In 1767, Miquelon's governor decided to send them all to France. There is no record that Vigneau protested the move. However, in spite of the Governor's wish to be rid of them, he and Joseph returned to the Island in 1768. Jacques, frustrated in his attempts to return to his beloved Acadia, died on Miquelon in 1772. Joseph remained the active leader of the Island's Acadian community, and Miquelon's Governor counted him as a political enemy. Thus ends the saga of Jacques (Maurice) Vigneau!

I confess I'm fascinated by stories such as Vigneau's. These stories, combined with records left behind by colonial officials, detail the trials and tribulations that the Mi'kmaq and the Acadian peoples suffered under British rule.
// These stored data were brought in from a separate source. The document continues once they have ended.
{"compound": "diamond cubic silicon", "space_group": "Fd-3m", "system": "(1 1 0) slab, H-terminated 5.8 Å slab", "method": "PBEsol", "EA [eV]": 3.4}
{"compound": "Ge3CSi12", "space_group": "I-4m2", "method": "PET-MAD-S 1.6 (machine-learned potential)", "heat of formation [eV/atom]": 0.1}
{"compound": "alpha-alumina", "system": "(10-11) slab, 9.9 Å thin film", "method": "PBE", "ionization energy [eV]": 7.1}
{"compound": "Sb2Se2Te", "space_group": "C2/m", "experiment": "Sb2Se2Te (R3m): volume 28.79 Å³/atom (diffraction)", "method": "PET-MAD-S 1.6+D3(BJ) (machine-learned potential)", "cell volume per atom [Å³/atom]": 29}
{"compound": "Mo3NbSe8", "space_group": "Pmm2", "method": "GFN1-xTB (tight binding)", "remark": "doubtful: it relaxed to a cell whose proportions differ from the given one's by over 8%", "electronic DOS in a window of about ±0.4 eV centered on the Fermi energy [states/eV per atom]": 0.380}
{"compound": "InAlSr6N6", "space_group": "P-6", "method": "PET-OMat-S+D3(BJ) (machine-learned potential)", "heat of formation [eV/atom]": -0.8}
{"compound": "HfSi4C5", "space_group": "I-4", "method": "r2SCAN", "length of lattice vector a [angstrom]": 7.076, "c [angstrom]": 4.524, "theoretical density [g/cc]": 5.144, "average nearest-neighbor distance [angstrom]": 1.916, "min. internuclear distance [angstrom]": 1.886}
{"compound": "TaTi", "space_group": "Cmmm", "system": "(0 1 0) slab, 18.6 Å thin film", "method": "PBE", "E_surf [J m-2]": 2.1}
{"compound": "Ba2BiSbS6", "space_group": "C2/m", "method": "vdW-DF-cx", "cell volume per atom [Å³/atom]": 27}
{"compound": "hcp Ru", "space_group": "P63/mmc", "system": "(0001) surface, 8.6 Å film", "method": "LDA+SOC", "electronic DOS in a window of about ±0.2 eV centered on the Fermi energy [states/eV per atom]": 1.261}
{"compound": "chalcopyrite Ga2PAs", "space_group": "I-42d", "system": "(110) surface, 5.9 Å film", "method": "PBEsol", "ionization energy [eV]": 5.2}
{"compound": "MgSn3O4", "space_group": "I4mm", "system": "sheet, 2 layers", "method": "SevenNet-0+D3(BJ) (machine-learned potential)", "energy of cleavage [J m-2]": 0.4}
{"compound": "CdAgSb", "space_group": "F-43m", "method": "PBE", "electronic DOS in a window of about ±0.4 eV centered on the Fermi energy [states/eV per atom]": 0.335}
{"compound": "Ti2NbHfO8", "space_group": "Pmmm", "system": "neutral point defect V_O (next to 2 Nb and 1 Ti), simulation box of 36 atoms", "method": "LDA", "electronic DOS in a window of about ±0.4 eV centered on the Fermi energy [states/eV per atom]": 0.298}
{"compound": "Zn2SSe", "space_group": "R3m", "system": "Sb substituting for S, 1 in 7", "method": "PBEsol", "ΔE_sub [eV]": 2.8}
{"compound": "TiHfGe2Si2", "space_group": "F222", "method": "PBE", "electronic DOS in a window of about ±0.2 eV centered on the Fermi energy [states/eV per atom]": 0.348, "polycrystalline shear modulus in the Voigt-Reuss-Hill approximation [GPa]": 92.14, "E_VRH [GPa]": 221.6, "Poisson's ratio (Voigt–Reuss–Hill average)": 0.203, "longitudinal sound speed in the polycrystalline material [km s⁻¹]": 5.811, "transverse wave speed c_T in a polycrystalline solid [km s⁻¹]": 3.548}
{"compound": "Pt2PdAu", "space_group": "Pmm2", "method": "PBE", "remark": "doubtful: the average over energy may be far from the value at the Fermi level itself, and can even change the other way", "electronic DOS in a window of about ±0.4 eV centered on the Fermi energy [states/eV per atom]": 1.212}
{"compound": "alpha-mercury sulfide", "system": "point defect Sb_S, on 1 of 12 sublattice sites", "method": "SCAN", "remark": "doubtful: it includes the strain energy of another functional's geometry", "ΔE_sub [eV]": 1.3}
{"compound": "ZnTe", "space_group": "P6222", "system": "neutral Zn vacancy, 24-atom cell", "experiment": "undoped ZnTe (cubic, F-43m): band gap 2.26 eV (300 K)", "method": "PBEsol+D3", "calculated largest energy gap near the Fermi level [eV]": 0.850, "calculated HOMO-LUMO energy gap ΔE_HL [eV]": 0.000}
{"compound": "Na2ZnTaO4", "space_group": "P-6m2", "system": "N substituting for O (next to 3 Ta), 25% N", "method": "LDA", "electronic DOS in a window of about ±0.4 eV centered on the Fermi energy [states/eV per atom]": 0.079}
{"compound": "Ti2HfN3", "space_group": "P-3m1", "system": "(10-10) slab, 10.7 Å thin film", "method": "PBE", "electronic DOS in a window of about ±0.2 eV centered on the Fermi energy [states/eV per atom]": 0.460}
{"compound": "WSSe", "system": "neutral point defect V_S (site 2 of 3) in a sheet, simulation box of 27 atoms", "method": "PW91", "remark": "doubtful", "EA [eV]": 4.4}
{"compound": "magnesium metagermanate (MgGeO3)", "space_group": "C2/m", "method": "rigid-ion Morse (force field)", "lowest optical phonon frequency at Γ (imaginary shown as negative) [1/cm]": 112.6}
{"compound": "tetragonal silicon disulfide", "system": "(1 1 0) slab, 6.0 Å thin film", "method": "PBE+D3(BJ)", "EA [eV]": 4.5}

The tenacity they displayed in surviving a hostile social environment leaves one with a great admiration for both peoples. Both were stuck between a rock and a hard place, as a result of greedy manipulations of corrupt and heartless British and French empires.

As Vigneau's story attests, our country has a fascinating history; but its telling often bares the many warts of the British Empire. Thus, Canada's true history is kept under wraps. However, the truth, in the long run, tends to prevail, as it will someday prevail for the Acadians and the Mi'kmaq.

The European war-making mentality, which created such monstrosities as the British and French empires, was a catastrophe for the non-white Nations of the world. Exterminating or badly damaging non-white civilizations, or white civilizations such as the one the Acadians had built beside the Mi'kmaq civilization in Atlantic Canada, were not the acts of a people who believed in a civil world!